M.D. Fla. on Split Re Owner Liability for Unseaworthiness Claim by Third Party
Per Lovette v. HAPPY HOOKER II, Slip Copy, 2006 WL 66722 (M.D. Fla. Jan. 11, 2006):
Defendants Plath and Salt Water Adventures contend that the Vessel Lease Agreement between Salt Water Adventures and Wicburg constitutes a bareboat charter, that the vessel was delivered to Wicburg in seaworthy condition, and that therefore as a matter of law the vessel owner Salt Water Adventures cannot be held liable for the unseaworthiness claim. Lovette responds that neither the express terms of the Vessel Lease Agreement nor the actions of the chartering parties show that the parties entered into a bareboat charter. Lovette further argues that the vessel owner remains liable for the vessel's unseaworthiness even if there is a bareboat charter.

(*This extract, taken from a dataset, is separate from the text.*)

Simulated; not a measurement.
{"formula": "Cr2SnGeO8", "space_group": "C2/m", "property": "Mössbauer parameters", "of": {"nucleus": "119Sn"}, "method": {"name": "r²SCAN", "program": "dft", "known_error": "In our tests its isomer shifts missed 27 measured ones by 0.12 mm/s on average, and its splittings were typically a quarter off, and too large for tin(II)."}, "notes": ["The parameters are for atoms at rest. Velocities are for the γ ray of 23.87 keV. They are calculated without the U, on the structure and in the magnetic order that r²SCAN+U gave. The splitting has the sign of eQVzz, for the excited level's tabulated quadrupole moment Q of −132 mb (Stone, IAEA, INDC(NDS)-0833, 2021).", "The hyperfine field rests on the calculated magnetic order, leaves out its orbital and dipolar parts, and isn't given as a value. At Sb in Pd₂MnSb it was 15% too large (Phys. Rev. C 13, OSTI 7362589).", "The isomer shift is against CaSnO₃ or SnO₂, from the density at the nucleus by a straight line that is fitted to the measured shifts of 27 sites. How well it ranks similar crystals hasn't been tested.", "Spin–orbit coupling is left out, which can move the gradients at and beside Sn. In our tests it moved some heavy elements' by next to nothing, and Bi's in Bi₂Se₃ by over half.", "The gradients are those of the magnetic state, whose order, uneven filling of the orbitals or slight distortion can give a site a gradient or an asymmetry that the structure's symmetry forbids.", "Where the asymmetry is near 1, the signs and Vzz's axis say little.", "The remaining notes are on the crystal's structure and ground state.", "r²SCAN+U can choose the wrong magnetic order, or give one to a crystal that really has none.", "With a U, an order of the d orbitals can distort a crystal far more than it really does."], "caution": "The crystal's structure or ground state is in some doubt; see the notes after the results.", "values": {"sites": {"Sn": {"isomer_shift_mm_per_s": 0.1, "quadrupole_splitting_mm_per_s": -0.64, "Vzz_1e21_V_per_m2": 6.88, "asymmetry": 0.91, "Vzz_axis": "along b", "contact_hyperfine_field_T": null}}}, "structure": {"cell": {"a": 6.426, "b": 6.365, "c": 5.957, "beta": 91.42}, "sites": [["Cr", "4i", 0.4983, 0, 0.7432], ["Sn", "2a", 0, 0, 0], ["Ge", "2c", 0, 0, 0.5], ["O", "4i", 0.3057, 0, 0.5053], ["O", "4i", 0.3175, 0, 0.0054], ["O", "8j", 0.0008, 0.1981, 0.7323]], "relaxed_in": "r²SCAN+U (U = 1 eV on Cr)", "starting_structure": "a calculated one from the Alexandria database"}, "ground_state": {"method": "r²SCAN+U", "program": "dft", "energy_above_hull_meV_per_atom": 65, "magnetic_order": "ferromagnetic"}, "notes_on_the_results": {"notes": ["At Sn the calculation gives a contact hyperfine field of +23.5 T, counted as positive along the crystal's net spin moment.", "By Löwdin's projections, Sn's valence shell holds 0.80 s and 1.44 p electrons, of which the p orbital along the axis of Vzz holds 0.46 electrons, and the two across it 0.49 each on average. These counts move charge from anions to cations, so they compare only between sites with like neighbours, and to about 0.03 electron. In our tests an imbalance of under 0.2 electron followed the gradient poorly. In a few test crystals an s electron was worth about +3.6 mm/s of shift, and a p electron −0.4.", "The remaining notes are on the crystal's structure and ground state.", "The crystal's relaxation began in space group Cmmm with 12 atoms in the primitive cell, and didn't keep that symmetry.", "The gap depends on the magnetic order: on the k-points of the final runs in r²SCAN+U, an order with opposed spins at +4.6 meV per Cr has a gap about 0.3 eV wider than the given order's.", "The electrons with a U may settle in several states, and this is the lowest that a search found in this cell.", "In our tests on oxides of tetravalent or pentavalent Cr, so narrow a gap in r²SCAN with a U was typically a quarter of HSE06's. So it may be several times too narrow, though the only one that we could set against measurement was too wide."]}, "run_times": {"this_property": ["r²SCAN single point (12 atoms, 75 k-points, spin-polarised): 20 s on 4 vCPUs (AMD EPYC).", "r²SCAN single point, 3 runs (12 atoms, spin-polarised): from 21 s (320 k-points) to 42 s (720 k-points) on 16 vCPUs (AMD EPYC), summing to 1.7 min.", "r²SCAN single point with electric field gradients, 2 runs (12 atoms, spin-polarised): 35 s (720 k-points) and 72 s (1,575 k-points) on 16 vCPUs (AMD EPYC).", "Together these used 57 vCPU-minutes."]}}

The issue of whether an owner who delivers a vessel in seaworthy condition to a charterer pursuant to a bareboat charter is liable for an unseaworthiness claim by a third party has split the circuits. The Fifth Circuit stated: “A bareboat or demise charter (hereinafter called a bareboat charter), whereby the charter assumes ‘full possession and control of the vessel,”··· constitutes the only form of charter that purports to invest temporary powers of ownership in the charterer and, therefore, constitutes the only conceivable basis on which the vessel owner could seek to escape liability for the unseaworthiness of his vessel.” Baker v. Raymond Int'l, Inc., 656 F.2d 173, 181-82 (5th Cir.1981)(internal citations omitted). However, the Fifth Circuit in Baker found that, even in the case of a bareboat charter, the owner remains liable for the unseaworthiness condition at the time of the charter. See id. Contrary to the Fifth Circuit, other circuits have found that a demise charterer is the liable party for the unseaworthiness condition of the vessel, and the vessel owner is absolved from such liability. See Matute v. Lloyd Berm. Lines, Ltd., 931 F.2d 231, 235 n. 2 (3d Cir.1991), overruled on other grounds, Neely v. Club Med Mgmt. Servs., 63 F.3d 166, 178 (3d Cir.1995); see also McAleer v. Smith, 57 F.3d 109, 112 (1st Cir.1995). This issue remains unresolved in the Eleventh Circuit. The Court finds it unnecessary to resolve this legal issue because there are material issues of disputed facts as to whether a bareboat charter existed in this case.